In this PhD defense talk a novel localization and mapping solution following a bottom-up approach is presented. The methodology starts with an Attitude and Heading Reference System(AHRS), continues with a 3D odometry dead reckoning solution and builds up to a full graph optimization scheme which uses visual odometry and takes into account rover traction performance, bringing scalability to modern SLAM solutions.

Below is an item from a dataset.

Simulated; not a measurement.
{"series": "Hyperfine couplings: added H atoms in amorphous In–Ga–Zn oxide (In:Ga:Zn = 3:1:1)", "what_changes": "the site", "about": "These values are gathered from the members' own records, and the series may have further members that aren't given here. A pair of members is compared in the methods that have both. The methods disagree on it if two put it in opposite orders, each by more than any stated margin, and it's otherwise too close to tell if one is within that margin. Signs are counted likewise. A percentage is null where the mean size is within the margin. Agreement between methods doesn't show that they're right.", "quantities": [{"quantity": "the standard deviation of the whole ESR pattern at charge 0 (with a neutral H atom or a hole on O), in mT", "methods_and_checks": ["Plane-wave PAW DFT in VASP 6.6.1, with the potentials In_d, Ga_d_GW, Zn, O and H, at 450 eV, in a periodic amorphous cell of about 72 metal atoms, made self-consistent at the one k-point (¼, ¼, ¼). Each run begins with a rough one in PBEsol, which in a charged cell gives a BRMIX warning, as it starts from neutral atoms. Every run is a single point at a structure that r²SCAN relaxed in our DFT code, in a cell that a learned potential had quenched. A defect's structure is a minimum from a search about one site. It needn't be the lowest there, nor its charge the stable one. The cell has one defect for about 100 O, and a uniform background cancels any charge. Its O are matched to the perfect film's by the least movement, which also names any vacant site, and a distance from the defect is from the nearest of that site and its H. r²SCAN and LAK are meta-GGAs, and HSE06 is a screened hybrid. A hyperfine coupling, as ESR or ENDOR sees it, is between the cell's one unpaired electron and a nucleus, with the atoms at rest, scalar relativity and no spin–orbit coupling. It has an isotropic (Fermi contact) part and a dipolar one, and its principal values include both. The core's polarisation is included for O, and left out for the metals. The nuclear g-factors are 5.586 for ¹H, −0.758 for ¹⁷O, 1.231 for ¹¹⁵In, 1.344 for ⁶⁹Ga and 0.350 for ⁶⁷Zn, from PySCF's table. An atom's spin is that within its own sphere, so the atoms' spins add up to less than one, and H's small sphere holds only about 37% of a neutral H atom's. The spread is the share of the atoms over which the spin lies, by the participation ratio of their spins' sizes. The pattern's standard deviation is that in field of all the ESR lines together, resolved splittings included, from the couplings of all the cell's In, Ga and H, taken as those isotopes, over all directions, at a g of 2 and in a much greater field. It isn't one line's width, and where one nucleus gives most of it, ESR would see separate lines. In, Ga and Zn count as bonded to O within 2.65, 2.35 and 2.5 Å, and to H within 2.45, 2.2 and 2.25, and H to O within 1.3. Such a form is almost never the stable one, and many sites have none. Of our first 600, 99% lay over the mean of the two neighbouring charges in HSE06, and a neutral H atom by 1.7 to 3.0 eV. In eight small radicals in r²SCAN, each element's largest principal values were on average within 3% of those of PySCF with all electrons. In another, whose spin lies in a p orbital of O, r²SCAN's isotropic part there was 50% too large, and HSE06's 4%. At a Zn with spin in its d shell, the core's term that is left out can exceed the isotropic coupling. In six defects' cells in r²SCAN, four k-points moved the largest isotropic coupling by at most 3%, though in three the gap closed, so a larger cell, which wasn't tried, might not hold the electron so. LAK's and HSE06's values are at r²SCAN's structure, and would differ at their own. No second code has repeated a film. Against the largest principal values at ten nuclei, of interstitial Zn in ZnSe, H in CaF₂, muonium in MgO and the radicals ZnH, GaO and InO, HSE06's median miss was 5%, with eight within 30%, which passes our bars of 15% and three quarters. r²SCAN's was 5%, and LAK's 6%. But the only Ga and In among them, in GaO and InO, were 46 and 68% too small in HSE06, 30 and 44% in r²SCAN, and 10 and 12% in LAK. We found no measured coupling of a vacancy, or in a film."], "members": [{"member": "cell 2, site 159", "note": "Its form relaxes to another structure in HSE06, and ionises.", "r²SCAN": 19.4, "LAK": 20.1, "HSE06": 20.1}, {"member": "cell 4, site 144", "note": "Its form relaxes to another structure in HSE06, and ionises.", "r²SCAN": 29.9, "LAK": 28.4, "HSE06": 37.3}, {"member": "cell 5, site 99", "note": "Its form relaxes to another structure in HSE06, and ionises.", "r²SCAN": 14.5, "LAK": 14.5, "HSE06": 19.5}], "agreement": {"margin": 1.0, "all methods": {"on_each_member's_sign": {"agree": 3, "disagree": 0}, "on_each_pair's_order": {"agree": 2, "disagree": 0, "too_close_to_tell": 1}}, "LAK against r²SCAN": {"on_each_member's_sign": {"agree": 3, "disagree": 0}, "on_each_pair's_order": {"agree": 3, "disagree": 0}, "mean_difference": -0.267, "mean_absolute_difference_as_percent_of_the_mean_size": 3.4, "mean_absolute_difference_in_changes_between_members_as_percent_of_their_mean_size": 14.3}, "HSE06 against r²SCAN": {"on_each_member's_sign": {"agree": 3, "disagree": 0}, "on_each_pair's_order": {"agree": 2, "disagree": 0, "too_close_to_tell": 1}, "mean_difference": 4.37, "mean_absolute_difference_as_percent_of_the_mean_size": 20.5, "mean_absolute_difference_in_changes_between_members_as_percent_of_their_mean_size": 43.5}}}, {"quantity": "¹H's isotropic coupling at an H that isn't a hydroxyl's at charge 0 (with a neutral H atom or a hole on O), in MHz", "methods_and_checks": ["Plane-wave PAW DFT in VASP 6.6.1, with the potentials In_d, Ga_d_GW, Zn, O and H, at 450 eV, in a periodic amorphous cell of about 72 metal atoms, made self-consistent at the one k-point (¼, ¼, ¼). Each run begins with a rough one in PBEsol, which in a charged cell gives a BRMIX warning, as it starts from neutral atoms. Every run is a single point at a structure that r²SCAN relaxed in our DFT code, in a cell that a learned potential had quenched. A defect's structure is a minimum from a search about one site. It needn't be the lowest there, nor its charge the stable one. The cell has one defect for about 100 O, and a uniform background cancels any charge. Its O are matched to the perfect film's by the least movement, which also names any vacant site, and a distance from the defect is from the nearest of that site and its H. r²SCAN and LAK are meta-GGAs, and HSE06 is a screened hybrid. A hyperfine coupling, as ESR or ENDOR sees it, is between the cell's one unpaired electron and a nucleus, with the atoms at rest, scalar relativity and no spin–orbit coupling. It has an isotropic (Fermi contact) part and a dipolar one, and its principal values include both. The core's polarisation is included for O, and left out for the metals. The nuclear g-factors are 5.586 for ¹H, −0.758 for ¹⁷O, 1.231 for ¹¹⁵In, 1.344 for ⁶⁹Ga and 0.350 for ⁶⁷Zn, from PySCF's table. An atom's spin is that within its own sphere, so the atoms' spins add up to less than one, and H's small sphere holds only about 37% of a neutral H atom's. The spread is the share of the atoms over which the spin lies, by the participation ratio of their spins' sizes. The pattern's standard deviation is that in field of all the ESR lines together, resolved splittings included, from the couplings of all the cell's In, Ga and H, taken as those isotopes, over all directions, at a g of 2 and in a much greater field. It isn't one line's width, and where one nucleus gives most of it, ESR would see separate lines. In, Ga and Zn count as bonded to O within 2.65, 2.35 and 2.5 Å, and to H within 2.45, 2.2 and 2.25, and H to O within 1.3. Such a form is almost never the stable one, and many sites have none. Of our first 600, 99% lay over the mean of the two neighbouring charges in HSE06, and a neutral H atom by 1.7 to 3.0 eV. In eight small radicals in r²SCAN, each element's largest principal values were on average within 3% of those of PySCF with all electrons. In another, whose spin lies in a p orbital of O, r²SCAN's isotropic part there was 50% too large, and HSE06's 4%. At a Zn with spin in its d shell, the core's term that is left out can exceed the isotropic coupling. In six defects' cells in r²SCAN, four k-points moved the largest isotropic coupling by at most 3%, though in three the gap closed, so a larger cell, which wasn't tried, might not hold the electron so. LAK's and HSE06's values are at r²SCAN's structure, and would differ at their own. No second code has repeated a film. Against the largest principal values at ten nuclei, of interstitial Zn in ZnSe, H in CaF₂, muonium in MgO and the radicals ZnH, GaO and InO, HSE06's median miss was 5%, with eight within 30%, which passes our bars of 15% and three quarters. r²SCAN's was 5%, and LAK's 6%. But the only Ga and In among them, in GaO and InO, were 46 and 68% too small in HSE06, 30 and 44% in r²SCAN, and 10 and 12% in LAK. We found no measured coupling of a vacancy, or in a film."], "members": [{"member": "cell 2, site 159, H 168 (Zn2)", "note": "Its form relaxes to another structure in HSE06, and ionises.", "r²SCAN": 931.0, "LAK": 935.0, "HSE06": 1004.0}, {"member": "cell 4, site 144, H 168 (InGa)", "note": "Its form relaxes to another structure in HSE06, and ionises.", "r²SCAN": 655.0, "LAK": 645.0, "HSE06": 675.0}, {"member": "cell 5, site 99, H 168 (InZn)", "note": "Its form relaxes to another structure in HSE06, and ionises.", "r²SCAN": 376.0, "LAK": 360.0, "HSE06": 490.0}], "agreement": {"margin": 10.0, "all methods": {"on_each_member's_sign": {"agree": 3, "disagree": 0}, "on_each_pair's_order": {"agree": 3, "disagree": 0}}, "LAK against r²SCAN": {"on_each_member's_sign": {"agree": 3, "disagree": 0}, "on_each_pair's_order": {"agree": 3, "disagree": 0}, "mean_difference": -7.33, "mean_absolute_difference_as_percent_of_the_mean_size": 1.5, "mean_absolute_difference_in_changes_between_members_as_percent_of_their_mean_size": 3.6}, "HSE06 against r²SCAN": {"on_each_member's_sign": {"agree": 3, "disagree": 0}, "on_each_pair's_order": {"agree": 3, "disagree": 0}, "mean_difference": 69.0, "mean_absolute_difference_as_percent_of_the_mean_size": 10.6, "mean_absolute_difference_in_changes_between_members_as_percent_of_their_mean_size": 16.9}}}, {"quantity": "⁶⁷Zn's isotropic coupling at the metal with the most spin at charge 0 (with a neutral H atom or a hole on O), in MHz", "methods_and_checks": ["Plane-wave PAW DFT in VASP 6.6.1, with the potentials In_d, Ga_d_GW, Zn, O and H, at 450 eV, in a periodic amorphous cell of about 72 metal atoms, made self-consistent at the one k-point (¼, ¼, ¼). Each run begins with a rough one in PBEsol, which in a charged cell gives a BRMIX warning, as it starts from neutral atoms. Every run is a single point at a structure that r²SCAN relaxed in our DFT code, in a cell that a learned potential had quenched. A defect's structure is a minimum from a search about one site. It needn't be the lowest there, nor its charge the stable one. The cell has one defect for about 100 O, and a uniform background cancels any charge. Its O are matched to the perfect film's by the least movement, which also names any vacant site, and a distance from the defect is from the nearest of that site and its H. r²SCAN and LAK are meta-GGAs, and HSE06 is a screened hybrid. A hyperfine coupling, as ESR or ENDOR sees it, is between the cell's one unpaired electron and a nucleus, with the atoms at rest, scalar relativity and no spin–orbit coupling. It has an isotropic (Fermi contact) part and a dipolar one, and its principal values include both. The core's polarisation is included for O, and left out for the metals. The nuclear g-factors are 5.586 for ¹H, −0.758 for ¹⁷O, 1.231 for ¹¹⁵In, 1.344 for ⁶⁹Ga and 0.350 for ⁶⁷Zn, from PySCF's table. An atom's spin is that within its own sphere, so the atoms' spins add up to less than one, and H's small sphere holds only about 37% of a neutral H atom's. The spread is the share of the atoms over which the spin lies, by the participation ratio of their spins' sizes. The pattern's standard deviation is that in field of all the ESR lines together, resolved splittings included, from the couplings of all the cell's In, Ga and H, taken as those isotopes, over all directions, at a g of 2 and in a much greater field. It isn't one line's width, and where one nucleus gives most of it, ESR would see separate lines. In, Ga and Zn count as bonded to O within 2.65, 2.35 and 2.5 Å, and to H within 2.45, 2.2 and 2.25, and H to O within 1.3. Such a form is almost never the stable one, and many sites have none. Of our first 600, 99% lay over the mean of the two neighbouring charges in HSE06, and a neutral H atom by 1.7 to 3.0 eV. In eight small radicals in r²SCAN, each element's largest principal values were on average within 3% of those of PySCF with all electrons. In another, whose spin lies in a p orbital of O, r²SCAN's isotropic part there was 50% too large, and HSE06's 4%. At a Zn with spin in its d shell, the core's term that is left out can exceed the isotropic coupling. In six defects' cells in r²SCAN, four k-points moved the largest isotropic coupling by at most 3%, though in three the gap closed, so a larger cell, which wasn't tried, might not hold the electron so. LAK's and HSE06's values are at r²SCAN's structure, and would differ at their own. No second code has repeated a film. Against the largest principal values at ten nuclei, of interstitial Zn in ZnSe, H in CaF₂, muonium in MgO and the radicals ZnH, GaO and InO, HSE06's median miss was 5%, with eight within 30%, which passes our bars of 15% and three quarters. r²SCAN's was 5%, and LAK's 6%. But the only Ga and In among them, in GaO and InO, were 46 and 68% too small in HSE06, 30 and 44% in r²SCAN, and 10 and 12% in LAK. We found no measured coupling of a vacancy, or in a film."], "members": [{"member": "cell 2, site 159, Zn 65 (4 O and 1 H)", "note": "Its form relaxes to another structure in HSE06, and ionises.", "r²SCAN": 17.0, "LAK": 13.0, "HSE06": 20.0}, {"member": "cell 4, site 144, Zn 56 (5 O)", "note": "Its form relaxes to another structure in HSE06, and ionises.", "r²SCAN": -22.0, "LAK": -22.0, "HSE06": -21.0}, {"member": "cell 5, site 99, Zn 61 (4 O and 1 H)", "note": "Its form relaxes to another structure in HSE06, and ionises.", "r²SCAN": -62.0, "LAK": -59.0, "HSE06": -79.0}], "agreement": {"margin": 10.0, "all methods": {"on_each_member's_sign": {"agree": 3, "disagree": 0}, "on_each_pair's_order": {"agree": 3, "disagree": 0}}, "LAK against r²SCAN": {"on_each_member's_sign": {"agree": 3, "disagree": 0}, "on_each_pair's_order": {"agree": 3, "disagree": 0}, "mean_difference": -0.333, "mean_absolute_difference_as_percent_of_the_mean_size": 6.9, "mean_absolute_difference_in_changes_between_members_as_percent_of_their_mean_size": 8.9}, "HSE06 against r²SCAN": {"on_each_member's_sign": {"agree": 3, "disagree": 0}, "on_each_pair's_order": {"agree": 3, "disagree": 0}, "mean_difference": -4.33, "mean_absolute_difference_as_percent_of_the_mean_size": 20.8, "mean_absolute_difference_in_changes_between_members_as_percent_of_their_mean_size": 25.3}}}]}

A design procedure is presented in order to incorporate inertial sensors into the AHRS. The procedure follows three steps: error characterization, model derivation and filter design. A complete kinematics model of the rover locomotion system is developed in order to improve the wheel odometry solution. Consequently, the parametric model predicts delta poses by solving a system of equations with weighed least squares. In addition, an odometry error model is learned using Gaussian processes (GPs) in order to predict non-systematic errors induced by poor traction of the rover with the terrain. The odometry error model complements the parametric solution by adding an estimation of the error. The information gained by the non-parametric GP model serves to adapt the localization and mapping solution to the current navigation demands (domain adaptation). The adaptivity strategy is designed to adjust the visual odometry computational load (active perception) and to influence the optimization back-end by including highly informative keyframes in the graph (adaptive information gain). Following this strategy the solution is adapted to the navigation demands, providing an adaptive SLAM system driven by the navigation  performance and conditions of the interaction with the terrain. The proposed methodology is experimentally verified on a representative planetary rover under realistic field test scenarios. This thesis introduces a modern SLAM system which adapts the estimated pose and map to the predicted error. 

The system maintains accuracy with fewer nodes, taking the best of both wheel and visual methods in a consistent graph-based smoothing approach.